Integrating satellite radar vegetation indices and environmental descriptors with visible-infrared soil spectroscopy improved organic carbon prediction in soils of semi-arid Brazil
Erli Pinto dos Santos, Michel Castro Moreira, Elpídio Inácio Fernandes Filho, José Alexandre Melo Demattê, Uemeson José dos Santos, Jean Michel Moura-Bueno, Renata Ranielly Pedroza Cruz, Demétrius David da Silva, Everardo Valadares de Sá Barretto Sampaio
Abstract
• We modeled soil organic carbon (SOC) in semi-arid Brazil. • Integrated satellite indices and spectroscopy improved prediction accuracy. • Radar vegetation indices reflected biomass and enhanced SOC estimation. • Environmental covariables added precision to Vis-NIR spectral models. • Models’ transparency and interpretability was prioritized for SOC prediction. Soil Organic Carbon (SOC) is a paramount soil attribute for climate regulation, soil fertility, and agricultural productivity. The global demand for SOC testing came in response to expanding soil management practices aimed at ensuring soil health. This study explores enhanced accuracy in predicting SOC using soil spectroscopy (proximal sensing). A Soil Spectral Library (SSL), made from 127 soil profiles in Northeast Brazil, mainly by using soils from a semi-arid region, was used.
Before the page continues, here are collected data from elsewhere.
At the GW (G₀W₀@r2SCAN) level, YScO3 [Imma] shows a theoretical lowest direct bandgap of 5.622 eV.
At the hybrid DFT (HSE06) level, the manganese nitride Mn6N [No. 162] (remark: without LO-TO splitting) shows a highest optical phonon frequency at Γ of 661 cm-1.
At the HSEsol+SOC level, La2Pd2GeAs [P-6m2] (at 1 GPa) shows an average DOS within approximately ±0.2 eV of the Fermi level of 0.465 states/eV per atom.
According to r2SCAN+rVV10, Ba2SbAsO6 [No. 225] has a V/N of 13.9 Å³ per atom.
At the vdW-DF-cx level, intermetallic Nb5Cu [No. 65] shows an average DOS within approximately ±0.2 eV of the Fermi level of 1.062 states/eV per atom.
According to r2SCAN+SOC, intermetallic ZrRhPdAg [No. 47] has a formation energy from the elements of -0.59 eV/atom.
Experiment gives ScB2 (P6/mmm) a formation enthalpy of -307 kJ/mol, or -1.06 eV/atom (298 K, solute-solvent drop calorimetry). At the DFT (r2SCAN) level, AlB2-type ScB2 [No. 191] shows a formation energy from the elements of -0.92 eV/atom.
According to hybrid DFT (HSE06), intermetallic YMo5 [No. 123] has an average DOS within approximately ±0.2 eV of the Fermi level of 0.615 states/eV per atom.
According to DFT (r2SCAN), Pb5SnS5Se [P3m1] (+2.4% biaxial strain in the (0001) plane) has a lattice parameter along the a axis of 4.330 Å, a c of 20.22 Å, a ρ of 7.051 g/cm³, a mean nearest-neighbour distance of 3.000 Å, a shortest Se–neighbor distance in the first coordination shell of 3.033 Å and a first-shell Se bond distance (max.) of 3.086 Å.
According to LDA+U, NiTeO [No. 129] (remark: doubtful: a missing or small moment may come from starting with too little spin, or none) has an average DOS within approximately ±0.4 eV of the Fermi level of 0.656 states/eV per atom.
At the PET-OMAD-S (machine-learned potential) level, intermetallic Zr3Sc2Zn [No. 123] shows a V/N of 21.0 Å³ per atom.
According to PET-OMAD-S (machine-learned potential), intermetallic HfZrRu2Sn2 [No. 115] has a formation energy from the elements of -0.34 eV/atom.
According to r2SCAN+SOC, Ta2V2CN [No. 164] has a formation energy from the elements of -0.82 eV/atom.
According to DFT (PBEsol), the barium scandium fluoride BaScF5 [No. 123] (lattice fixed to that of BaYF5) (remark: doubtful: two programs disagree under PBEsol) has a lowest optical-branch frequency at the BZ center (negative for an imaginary mode) of -139.2 cm-1.
At the MACE-MPA-0 (machine-learned potential) level, Al4NSb3 [No. 121] (+4.5% uniaxial strain parallel to [110]) shows a V/N of 23.7 Å³ per atom.
At the DFT (PBEsol) level, intermetallic ScCoAl5 [No. 123] shows an electron-phonon resistivity at 300 K of 10.9 micro-ohm cm.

Task: estimate the r2SCAN+rVV10 result for SnHgAg2TeSe3 (Cm).
Answer: net magnetic moment 0.00 μB/atom

Q: What does r2SCAN+rVV10 give for RbTlBi2Se4 (R-3m)?
A: The volume is 30.6 Å³/atom.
First-principles data

A substitutional Cu impurity at the Co site (site 3 of 3) in Co5Pd (space group P4/mmm) (doped with 10% copper) was studied in GGA-PBEsol, where its lattice parameter a equals 2.568 Å, its lattice parameter c equals 10.25 Å, its average bond length at the dopant site (12 nearest neighbors) equals 2.497 Å and its relative change in volume per atom equals 0.672 %.

Within optPBE-vdW, beta-LiSn(001) (t_film = 10.7 Å) is found to have a workfunction of 4.0 eV.

MgIrP (space group Pnma) was studied in DFT-LDA, where its calculated band gap equals 0.0 eV.

Ba2PdO2F2 (space group I4/mmm) was studied in MS-B86bl, where its density of states within about 0.4 eV of the Fermi energy equals 0.407 states/eV per atom.

Within HSE06 hybrid DFT, a neutral H interstitial in TaCo6Al (space group P-6m2) (24-atom cell, from the pure elements) (remark: doubtful: it includes the strain energy of another functional's geometry) is found to have a formation energy E_f of 0.1 eV.

A neutral W vacancy defect in TaWSe4 (space group Pmma) (24-site supercell) was studied in r2SCAN+rVV10, where its mean outward NN displacement Δr around the defect equals 0.063 Å and its largest displacement of a host atom equals 0.166 Å.

Fr2GeAs2 (space group Ibam) was studied in GGA-PBEsol, where its bulk elastic modulus equals 17 GPa.

Within SCAN, a substitutional P impurity at the O site (site 2 of 2) in GeO2 (space group I-4) (on 1 of 24 sublattice sites) is found to have a total spin magnetic moment of the cell of 1 μB and a highest spin moment of any atom of 0.388 μB.

Sc substituting for Al in ZnAl2O4 spinel (space group Fd-3m) (1 in 16) was studied in MS2 (remark: doubtful: it includes the strain energy of another functional's geometry), where its energy of substitution equals -0.4 eV.

Cr3AgO8 (space group P-1) was studied in PBEsol+DMFT, where its largest long-lived d-shell local moment in the paramagnetic state equals 2.798 μB and its largest instantaneous d-electron local moment equals 2.990 μB.

PbGeO4 (space group Pnc2) was studied in PBEsol+D3(BJ), where its cell volume per atom equals 11 Å3/atom.

Within r2SCAN meta-GGA, a neutral interstitial Xe atom in CaLa3Se4 (space group Pm-3m) (pure-element reservoirs, 32-atom supercell) is found to have a formation energy E_f of 6.5 eV.

A neutral Si vacancy defect (next to 2 Si) in La3PtSi3 (space group P-1) (28-site supercell) was studied in r2SCAN meta-GGA, where its largest displacement of a host atom equals 0.266 Å.

Within HSE12s, LaNiCu11 (space group P-1) is found to have a density of states within about 0.4 eV of the Fermi energy of 0.261 states/eV per atom.

Within GGA-PBEsol, a (10-10)-oriented film of PbSnS2 (~8 Å thick ({211} of the parent cubic lattice), outermost Pb replaced by Zn) is found to have a calculated Eg (direct) of 0.544 eV.

Within HSE06 hybrid DFT, the (010) surface of CrIrNi (space group P21/m) (6.2 Å film) is found to have a workfunction of 5.1 eV.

## Cd3STe2 (space group Imm2, #44), -2% biaxial strain in the (001) plane
Stillinger-Weber (force field) results
energy difference ΔE with respect to the unstrained lattice: 5.443 meV per atom
average of the two in-plane principal stresses (tension taken as positive): -1.421 GPa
DFT results

Formula  Symmetry  System  Functional  Result
In3AlO6  R-3  -  DFT-HSE06  calculated direct band gap 3.53 eV; calculated E_gap with SO coupling 3.38 eV; ρ_calc 6.60 g/cm^3; formation energy with respect to competing phases 26 meV/atom
CsRbS4  I-42d  -  r²SCAN+rVV10  cell volume per atom 33.3 Å³ per atom
Li3Sc2Ir3  P4/mmm  -  DFT-r2SCAN  ΔEf -0.56 eV/atom
KNaCuNbOTe3  P2_1/c  -  DFT-HSE06  calculated direct band gap 2.00 eV; calculated E_gap with SO coupling 1.91 eV
K6BaTh6F30(02-21) slab  R-3  -  DFT-r2SCAN  specific surface energy 0.56 J m-2
Ti2WO7  P21/m  (001) surface  HSE06, as a correction to r²SCAN+rVV10  ionization energy I from DFT-HSE06 9.93 eV; HSE06 electron affinity of the most stable surface 6.97 eV
Ga4As2O9(0 1 1) slab  Cccm  -  DFT-r2SCAN  specific surface energy 0.93 J m-2
Fe12Al4C3  Im-3m  -  DFT-r2SCAN  cell volume per atom 11.3 Å³ per atom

Computed values

Task: estimate the r2SCAN+rVV10 result for a surface Ru atom (bonded to 9 Ru, and to N of the adsorbate; 0.1 Å above the adsorbate-free surface's top heavy atom; one of 3 alike) beside the adsorbed product of the step Ti(NMe2)3* → Ti(NMe2)2* + NMe2* (earlier: Ti(NMe2)4 dissociates at its bond to NMe2) on Ru(0001) (clean surface) (surface coverage 0.99 nm⁻²) (remark: the product may have lower forms).
Answer: shortest bond length Ru-Ru 2.62 Å, longest bond length Ru-Ru 2.75 Å and bond length Ru-N (to the adsorbate) 2.14 Å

Crystal & Symmetry & Case & Functional & Remark & Surface energy [J/m2] \\
\hline
YScRuAg & P4mm & (110) surface plane, 11.7 Å slab & r2SCAN meta-GGA & - & 1.4 \\
Sr$_2$ScSbO$_6$ & P2$_1$/c & (010) surface plane, 8.5 Å slab & GGA-PBEsol & - & 1.4 \\
RbSr$_2$TaO$_5$ & Immm & (010) surface plane, 6.2 Å slab & GGA-PBEsol & - & 0.9 \\
InSn$_3$ & P$\bar{6}$m2 & (11$\bar{2}$0) surface plane, 8.2 Å slab & r2SCAN meta-GGA & doubtful: it includes the strain energy of another functional's geometry & 0.3 \\
Mg$_2$BN$_2$Br & C2/c & (001) surface plane, 12.2 Å slab & LAK & doubtful: it includes the strain energy of another functional's geometry & 0.6 \\
Na$_2$Fe$_2$OSe$_2$ & I4/mmm & (100) surface plane, 4.0 Å slab & r2SCAN meta-GGA & - & 0.6 \\
perovskite YGaO3 & Pnma & (100) surface, 5.5 Å film & r2SCAN meta-GGA & - & 1.4 \\
BaPtPdIn2 & P4/nmm & (100) surface, 4.7 Å film & WC & doubtful: it includes the strain energy of another functional's geometry & 0.8 \\
PdPbF$_6$ & R$\bar{3}$m & (11$\bar{2}$0) surface plane, 7.3 Å slab & HSE06 hybrid DFT & - & 0.1 \\
WVO$_4$ & P$\bar{4}$2$_1$m & (001) surface plane, 11.1 Å slab & MACE-MPA-0 (machine-learned potential) & - & 2.0 \\
Rb$_2$MnHgCl$_6$ & Fm$\bar{3}$m & (100) surface plane, 7.2 Å slab & DFT-LDA & not the ground state; doubtful: it includes the strain energy of another functional's geometry & 0.4 \\
MgPd$_3$P & P2$_1$/m & (010) surface plane, 7.8 Å slab & HSE12s & doubtful: it includes the strain energy of another functional's geometry & 1.1 \\
Ti$_3$Nb$_2$ & I4/mmm & (001) surface plane, 7.3 Å slab & r2SCAN meta-GGA & - & 1.8 \\
HfCoSi & Pnma & (001) surface plane, 14.0 Å slab & r2SCAN+rVV10+SOC & doubtful: it includes the strain energy of another functional's geometry & 3.1 \\
vacancy-ordered double perovskite K$_2$TiCl$_6$ & Fm$\bar{3}$m & (111) surface plane, 16.9 Å slab & GGA-PBEsol & - & 0.1 \\
MgRuAs & P$\bar{6}$2m & (10$\bar{1}$0) surface plane, 17.3 Å slab & r2SCAN+SOC & - & 1.5 \\
Zr$_6$GeBi$_2$ & P$\bar{6}$2m & (10$\bar{1}$0) surface plane, 6.6 Å slab & GGA-PBEsol & - & 1.4 \\
YInGaN$_3$ & P2$_1$ & (100) surface plane, 10.6 Å slab & HSE06 hybrid DFT & - & 1.6 \\
ZrAg$_5$ & C2/m & (110) surface plane, 11.0 Å slab & MACE-MPA-0 (machine-learned potential) & - & 1.1 \\
C14 TiZn2 & P63/mmc & (10-10) surface, 4.3 Å film & r2SCAN meta-GGA & doubtful & 1.7 \\
ordered In$_{0.5}$Al$_{0.5}$As & P3m1 & (11$\bar{2}$0) surface plane, 4.1 Å slab & HSE06 hybrid DFT & - & 0.5 \\
HgZn4SeTe4 & Cm & (010) surface, 4.3 Å film & r2SCAN+rVV10 & - & 0.3 \\
Mg2Cd2Se3Te & R3m & (11-20) surface, 8.7 Å film & MACE-MPA-0+D3(BJ) (machine-learned potential) & - & 0.5 \\
YRhAl$_4$Ge$_2$ & R$\bar{3}$m & (11$\bar{2}$0) surface plane, 10.2 Å slab & r2SCAN meta-GGA & - & 1.4 \\
ZrTa$_5$Mo$_6$ & Immm & (001) surface plane, 20.4 Å slab & HSE03 & doubtful: it includes the strain energy of another functional's geometry & 2.9 \\
Fe2PtPdNi2 & P4/mmm & (101) surface, 10.2 Å film & r2SCAN+rVV10 & doubtful: it includes the strain energy of another functional's geometry & 2.4 \\
Pd2AuCu3 & P4/mmm & (110) surface, 8.6 Å film & GGA-PBEsol & - & 1.6 \\
Pd4Au3Al & I4/mmm & (100) surface, 10.2 Å film & EAM (force field) & - & 1.3 \\
Fe$_3$Ir & R$\bar{3}$m & (0001) surface plane, 4.3 Å slab & HSE06 hybrid DFT & doubtful: it includes the strain energy of another functional's geometry & 2.5 \\
Sr$_2$Ca & I4/mmm & (110) surface plane, 8.7 Å slab & GGA-PBEsol & - & 0.4 \\
Au5Ag4In2 & Pbam & (010) surface, 9.3 Å film & GGA-PBEsol & - & 0.8 \\
Ca$_3$AuSn$_3$Ge$_2$ & P$\bar{6}$2m & (10$\bar{1}$0) surface plane, 13.0 Å slab & GGA-PBEsol & - & 0.6 \\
According to PBE, Cd2InGaO5 (P63/mmc) has a formation enthalpy of -1.4 eV atom⁻¹.
According to r²SCAN, LaYAl2O6 (P4/mmm) (remark: doubtful: it includes the strain energy of another functional's geometry) has a formation enthalpy of -3.5 eV atom⁻¹.
According to optB88-vdW, Zr3TaC4 (Pm-3m) (remark: doubtful: it includes the strain energy of another functional's geometry) has a formation enthalpy of -1.0 eV atom⁻¹.
According to PET-OMat-S (machine-learned potential), Ge2Sb2Se2Te3 (Cm) has a formation enthalpy of -0.1 eV atom⁻¹.
According to WC, Sr2TiSnO6 (P4/mmm) (remark: doubtful: it includes the strain energy of another functional's geometry) has a formation enthalpy of -2.8 eV atom⁻¹.
At the MS2 level, Ni2GeSi (Pmm2) shows a formation enthalpy of -0.3 eV atom⁻¹.
According to PW91, GeTi3O8 (Cmmm) (remark: doubtful: it includes the strain energy of another functional's geometry) has a formation enthalpy of -2.7 eV atom⁻¹.
At the LDA level, SnCdO2 (P4/nmm) shows a formation enthalpy of -1.1 eV atom⁻¹.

Compound & Symmetry & System & Method & Average volume per atom [A^3/atom] & measured \\
\hline
K$_{2}$Ca$_{2}$Si$_{2}$O$_{7}$ & P$\bar{3}$1m & - & r2SCAN+rVV10 & 13.3 & - \\
Ca3Ge4 & P63/m & - & DFT (r2SCAN) & 23.7 & - \\
Y$_{2}$RhGa$_{3}$ & Cm & - & r2SCAN+rVV10 & 19.4 & - \\
Sc$_{7}$Cu$_{2}$Te$_{2}$ & Imm2 & - & r2SCAN+rVV10 & 21.9 & - \\
Ba9Ca17SnO27 & P3m1 & no spin & r2SCAN0 & 16.0 & - \\
BaCaV$_{2}$O$_{7}$ & P2$_{1}$/c & - & r2SCAN+U & 16.2 & - \\
SrRhBi$_{2}$ & Immm & - & r2SCAN+rVV10 & 27.1 & - \\
orpiment (diarsenic trisulfide) & - & - & r2SCAN+rVV10 & 23.6 & volume = 23.38 Å³/atom (diffraction) \\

Simulation summary

* NV⁻ center with one Ge atom at a side site in diamond containing 3% ¹³C under (−1, −1, 0)% strain: PBE (216 sites) and PyCCE mean number of nuclear memory spins per centre 0.956, FID time T2* 0.513 µs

DFT results

We ran r²SCAN50 on monoclinic Cd1 Cu4 Hg1 O8 Si2 (space group No. 6) (remark: doubtful: it includes the strain energy of another functional's geometry) and found that its Cu2HgSiO4–Cu2CdSiO4 mixing energy (Pmn21 endmembers as reference) is 4.670 meV per atom.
Calculated properties

Q: What does PBEsol give for CdAl2SeTe3 (space group P1)?
A: The lowest zone-center optical phonon frequency (negative if imaginary) is 51.68 cm⁻¹, the direction-averaged optical dielectric constant is 7.988 and the n_avg (long-wavelength limit, mean over directions) is 2.826.

Q: What does PBEsol give for PbMgSnS₃ (space group P3m1)?
A: The lowest zone-center optical phonon frequency (negative if imaginary) is 55.61 cm⁻¹.

Q: What does HSE06 give for Ga₂Al₃P₅ (space group R3m) (at a pressure of 4 GPa)?
A: The calculated band gap is 2.1 eV.

Task: estimate the HSE06 result for HgCd₄Se₅ (space group I4̄).
Answer: density ρ 5.966 g/cc, mean distance to the closest neighbouring atom 2.661 Å, a-axis length 9.725 Å, c 6.151 Å and ⟨d⟩ from the Hg site to its 4 NNs 2.675 Å

Q: What does rev-vdW-DF2 give for HfMoB₄ (space group Immm)?
A: The volume per atom is 9 Å³/atom.

Q: What does r2SCAN give for NaLiCdI₄ (space group P2/m)?
A: The direction-averaged optical dielectric constant is 3.862 and the n_avg (long-wavelength limit, mean over directions) is 1.965.

Q: What does r2SCAN give for Cd₄PbSTe₄ (space group R3m)?
A: The density ρ is 5.668 g/cc, the mean distance to the closest neighbouring atom is 2.778 Å, the a-axis length is 4.543 Å, the c is 58.98 Å and the ⟨d⟩ from the Pb site to its 4 NNs is 3.138 Å.

Q: What does r²SCAN+D3(BJ)-ATM give for LaSc2Ga3 (space group P4/mmm) (-0.8% biaxial strain in the (001) plane)?
A: The volume per atom is 21 Å³/atom.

Four modeling scenarios were employed, incorporating distinct covariable sets: 1) diffuse reflectance from laboratory spectroscopy (SSL); 2) diffuse reflectance and radar vegetation indices from all-weather and globally available Sentinel-1 satellite data; 3) diffuse reflectance and environmental factors; 4) all covariables. Integration of radar vegetation indices and environmental factors significantly improved SOC estimates by soil spectroscopy. Predicting SOC solely from SSL reflectance data yielded an average RMSE of 4.54 g kg −1 and R 2 of 0.62. However, by using all covariables significantly reduced RMSE by approximately 13 % (to 3.94 g kg −1 ) and increased R 2 by 14 % (to 0.71). This comprehensive approach, combining SSL, satellite radar vegetation indices, and environmental variables, substantially advances SOC spectroscopic prediction accuracy, offering valuable insights for applications in agriculture and environmental monitoring. These findings contribute to the reliability of proximal and remote sensing methodologies in soil testing.